We are already suffering the effects of climate change. Despite the welcome snow this month, southwest Colorado is still at the worst level of drought. The huge 416 wild fire last summer was much too close to home. Climate change has prolonged the forest fire season and has helped to create many more mega-fires. We are seeing the effects of anthropocentric climate disruption already! One action that we can take to slow climate change is to use less electricity generated by burning fossil fuels.

In addition to fouling the air, power plants are some of the biggest users of fresh water, which they use for cooling. Although some of the water is returned to streams or rivers, it is hotter, which can be fatal for fish and other animals. Some think that nuclear is the safest source since it is less polluting.

Every source of electricity has its drawbacks, unfortunately. This is why I sometimes write about energy in columns that focus on human population. Almost everything that people do has detrimental effects to the natural world. We can decrease that impact by decreasing the number of people, by consuming less and by technology. Using renewable power is one way of minimizing our impact.

LPEA has 2 voluntary programs to promote renewable or “green” power generated by solar, wind or hydro. Our electrical cooperative can provide part or all of your electricity from these renewable sources. The extra cost is minimal, only about 50¢ a month for the average LPEA member. A call to their friendly office staff can give you more information. They also have a program to fund local solar arrays. This Renewable Generation Fund is currently helping to support 4 projects at nonprofits. 

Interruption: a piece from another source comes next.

Calculated properties

Mo3 Os1 Pt2 (space group Pmma), (001) facet, slab: large by RPBE → energy of adsorption of H₂O (GGA-RPBE) -0.24 eV, energy of adsorption of NH₃ (GGA-RPBE) -0.69 eV, DFT-RPBE adsorption energy of H₂O relative to that of NH₃ 0.45 eV
Ca9 O9 W2 (space group P4/nmm), (001) facet by RPBE → energy of adsorption of H₂O (GGA-RPBE) -0.77 eV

Your first step should be to look for ways to use less energy. That saves money and diminishes one’s impact. Turn off lights you don’t need, and install dimmers if you don’t always need to run lights at full brightness. Our local 4CORE specializes in home energy efficiency. It offers ideas to decrease waste of electricity and rebates for Energy Star® appliances.

LPEA has a great program to reimburse you for half of the cost of certain efficient LED bulbs. These use only a fraction of the “juice” of traditional incandescent bulbs and are more efficient, and safer than compact fluorescents. I’ve taken advantage of this program in the past, buying a few LEDs at a time, but I went hog-wild this year since it is the last year of the program. Soon almost all the light in our home will come from the sun or LED bulbs! LEDs are much improved and the price has come down dramatically. To find out more about this rebate program go to www.LPEA.coop—but be careful to follow the instructions carefully.

We are tied to Tri-State Generation and Transmission for all of our electricity except what is generated locally. Despite the decreasing costs of solar panels, soon people won’t be able to install solar arrays because the contract with Tri-State, which limits the amount of power that can be generated locally. Because so much of their energy comes from burning coal, they are rumored to be the most polluting power supplier in the country. Tri-State has been slow to convert to renewable sources but it appears that they are finally seeing the light; they are installing a huge solar array north of Trinidad, Colorado.

We can be proud of our electric coop for its support of renewable power, especially with its new policy to cut its carbon footprint by 50% by 2030, while keeping rates low. We need to keep pressure on Tri-State to increase their low limit on locally generated renewable power.